(WHAT TO WORK ON): In one to three sentences, explain why the author of the post on the pinning operator in Erlang thinks that, if variable rebinding were allowed, the rebinding should be the thing annotated.

(EXCERPTED PASSAGE):
....
New EEP draft: Pinning operator ^ in patterns

Ingela Andin ingela.andin@REDACTED
Tue Jan 26 12:05:59 CET 2021


Hi!

So for better or worse I also want to share my view of the "pinning
operator"

I work for the OTP team, but the opinions I am about to share are my own.
The pinning operator, or actually annotation, has turned out to be very
controversial and although I can see some arguments for it I still feel
very unconvinced I like to see it in Erlang. I will try to explain some of
my concerns.

Before I started working for the OTP team I worked as an Erlang consultant
and teacher. When teaching Erlang I would tell my students that to program
Erlang/OTP they need to change their mindset from when programming in
imperative or object oriented languages. There are some things that are
central to Erlang programs that are different and it is pattern matching
and single assignment, recursion being a very common way to solve the
problem and how you think about concurrency.

One of my coworkers checked how many matches were done in the OTP source
code as in comparison to our test suites. And there were actually more
matches in the source code. I think this is a result of how most Erlang
programmers solve problems the "Erlang way".  Also this is not counting all
the matches done in function clauses where the annotation makes no sense
(and hence is not included in the "pinning").  So with pinning we will have
two ways of matching depending on where we match.

Now the EEP proposal does not allow rebinding of variables, but let's face
it that would be the next step. Especially  when that is part of why Elixir
needs to have a "pinning operator". And it is argued that we should have
the ^ to resemble Elixir. Now I am not saying we should allow variable
rebinding, but in the case that we would, I think that the rebinding should
be the thing annotated. Because rebinding should be the exception and the
matching should be the default.

I think it is human to consider too little of the context and alas the
compiler will never be able to catch all the times, we also have to rely on
regression tests for instance. How many times have not a feature
development or bug fix involved fixing some other test that happend to
break.
....
(EXTRACTED DATA):
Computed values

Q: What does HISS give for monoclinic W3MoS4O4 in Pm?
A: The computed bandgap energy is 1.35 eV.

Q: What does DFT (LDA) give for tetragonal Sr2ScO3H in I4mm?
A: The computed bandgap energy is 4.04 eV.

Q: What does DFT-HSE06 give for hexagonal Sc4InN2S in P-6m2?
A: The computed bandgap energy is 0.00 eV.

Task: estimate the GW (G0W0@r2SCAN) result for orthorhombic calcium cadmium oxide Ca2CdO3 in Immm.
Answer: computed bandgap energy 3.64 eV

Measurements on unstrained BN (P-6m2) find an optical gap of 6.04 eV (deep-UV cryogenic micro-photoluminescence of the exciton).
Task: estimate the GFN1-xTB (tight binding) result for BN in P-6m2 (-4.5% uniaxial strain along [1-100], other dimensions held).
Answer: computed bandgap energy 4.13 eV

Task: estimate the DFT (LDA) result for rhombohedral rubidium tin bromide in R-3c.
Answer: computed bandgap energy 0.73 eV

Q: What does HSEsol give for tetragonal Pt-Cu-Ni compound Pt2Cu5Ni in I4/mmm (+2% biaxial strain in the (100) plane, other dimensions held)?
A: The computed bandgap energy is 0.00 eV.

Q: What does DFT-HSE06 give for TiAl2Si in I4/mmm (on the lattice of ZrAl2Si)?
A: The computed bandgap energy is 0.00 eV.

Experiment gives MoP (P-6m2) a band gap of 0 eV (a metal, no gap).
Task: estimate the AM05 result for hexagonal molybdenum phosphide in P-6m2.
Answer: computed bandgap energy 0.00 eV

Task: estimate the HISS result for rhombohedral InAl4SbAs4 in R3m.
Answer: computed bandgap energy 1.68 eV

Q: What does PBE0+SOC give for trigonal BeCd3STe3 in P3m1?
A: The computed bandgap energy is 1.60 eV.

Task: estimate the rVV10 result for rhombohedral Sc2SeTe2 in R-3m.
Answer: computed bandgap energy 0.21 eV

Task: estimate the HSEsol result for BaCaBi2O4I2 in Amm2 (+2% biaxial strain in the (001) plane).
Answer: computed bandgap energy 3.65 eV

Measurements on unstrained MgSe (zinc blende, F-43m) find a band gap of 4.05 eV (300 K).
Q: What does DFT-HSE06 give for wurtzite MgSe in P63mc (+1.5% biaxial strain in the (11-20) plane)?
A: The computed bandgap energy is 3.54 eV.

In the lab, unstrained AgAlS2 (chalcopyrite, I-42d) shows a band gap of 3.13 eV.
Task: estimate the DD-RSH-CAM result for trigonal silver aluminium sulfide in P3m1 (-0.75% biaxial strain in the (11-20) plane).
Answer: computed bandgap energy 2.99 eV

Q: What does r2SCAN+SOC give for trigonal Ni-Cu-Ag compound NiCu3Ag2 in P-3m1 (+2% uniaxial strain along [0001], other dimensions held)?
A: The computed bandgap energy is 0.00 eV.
....
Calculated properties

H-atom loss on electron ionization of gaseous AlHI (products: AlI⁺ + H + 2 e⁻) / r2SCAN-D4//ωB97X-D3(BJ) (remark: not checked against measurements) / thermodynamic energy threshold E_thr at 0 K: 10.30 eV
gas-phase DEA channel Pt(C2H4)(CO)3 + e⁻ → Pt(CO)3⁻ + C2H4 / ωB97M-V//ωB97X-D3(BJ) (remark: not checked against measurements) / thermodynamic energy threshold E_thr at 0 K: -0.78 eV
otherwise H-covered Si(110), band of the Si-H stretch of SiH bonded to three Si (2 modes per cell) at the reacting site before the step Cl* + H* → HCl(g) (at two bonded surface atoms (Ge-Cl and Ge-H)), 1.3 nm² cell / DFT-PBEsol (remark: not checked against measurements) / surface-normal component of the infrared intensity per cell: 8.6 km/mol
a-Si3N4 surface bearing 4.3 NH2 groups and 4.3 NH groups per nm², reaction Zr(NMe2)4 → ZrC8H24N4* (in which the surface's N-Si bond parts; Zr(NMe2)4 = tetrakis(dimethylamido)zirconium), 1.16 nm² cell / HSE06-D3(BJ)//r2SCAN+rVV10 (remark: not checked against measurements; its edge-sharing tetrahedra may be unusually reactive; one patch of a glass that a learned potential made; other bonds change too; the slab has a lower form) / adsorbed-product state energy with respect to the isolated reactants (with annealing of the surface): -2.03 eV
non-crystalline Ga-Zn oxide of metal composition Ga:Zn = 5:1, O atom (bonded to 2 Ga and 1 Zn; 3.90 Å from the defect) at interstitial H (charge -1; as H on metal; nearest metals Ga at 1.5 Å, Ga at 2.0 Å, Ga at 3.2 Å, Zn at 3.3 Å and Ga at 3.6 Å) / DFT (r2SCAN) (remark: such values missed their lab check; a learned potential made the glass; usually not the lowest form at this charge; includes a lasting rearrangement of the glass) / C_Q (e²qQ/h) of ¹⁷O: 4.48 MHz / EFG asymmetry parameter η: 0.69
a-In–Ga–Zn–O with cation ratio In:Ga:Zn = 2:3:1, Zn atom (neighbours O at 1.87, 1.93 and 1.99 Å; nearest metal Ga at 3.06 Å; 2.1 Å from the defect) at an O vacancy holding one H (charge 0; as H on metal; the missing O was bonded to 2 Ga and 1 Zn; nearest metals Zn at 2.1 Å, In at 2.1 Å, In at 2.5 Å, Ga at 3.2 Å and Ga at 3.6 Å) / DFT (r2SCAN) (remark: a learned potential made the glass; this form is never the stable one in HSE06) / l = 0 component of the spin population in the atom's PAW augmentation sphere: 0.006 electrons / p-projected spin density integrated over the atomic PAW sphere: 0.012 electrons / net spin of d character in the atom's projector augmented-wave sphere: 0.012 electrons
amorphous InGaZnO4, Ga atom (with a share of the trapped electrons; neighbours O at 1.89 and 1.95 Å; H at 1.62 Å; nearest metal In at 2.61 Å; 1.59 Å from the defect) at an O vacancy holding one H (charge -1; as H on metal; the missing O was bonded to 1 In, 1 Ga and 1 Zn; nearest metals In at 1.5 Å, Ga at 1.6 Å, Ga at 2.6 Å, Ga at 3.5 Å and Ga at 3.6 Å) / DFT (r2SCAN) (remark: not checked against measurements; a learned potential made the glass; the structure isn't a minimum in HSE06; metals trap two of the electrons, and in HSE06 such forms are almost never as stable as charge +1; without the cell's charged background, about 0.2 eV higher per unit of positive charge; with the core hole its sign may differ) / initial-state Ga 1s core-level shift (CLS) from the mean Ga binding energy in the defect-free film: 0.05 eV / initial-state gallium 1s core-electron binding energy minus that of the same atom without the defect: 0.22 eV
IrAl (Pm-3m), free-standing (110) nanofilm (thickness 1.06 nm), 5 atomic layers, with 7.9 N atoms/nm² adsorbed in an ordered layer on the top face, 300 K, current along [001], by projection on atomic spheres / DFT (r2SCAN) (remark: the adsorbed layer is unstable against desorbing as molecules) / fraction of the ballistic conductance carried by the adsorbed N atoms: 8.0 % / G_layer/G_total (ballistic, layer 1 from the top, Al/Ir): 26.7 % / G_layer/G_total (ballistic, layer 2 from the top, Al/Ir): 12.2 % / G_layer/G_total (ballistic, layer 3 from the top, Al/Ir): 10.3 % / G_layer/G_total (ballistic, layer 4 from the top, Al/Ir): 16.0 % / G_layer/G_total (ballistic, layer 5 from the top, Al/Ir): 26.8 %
....
(OUTPUT FOR THIS EXERCISE): The author thinks that rebinding should be the exception and matching should be the default. For that reason, if rebinding were allowed, the annotation should go on the rebinding.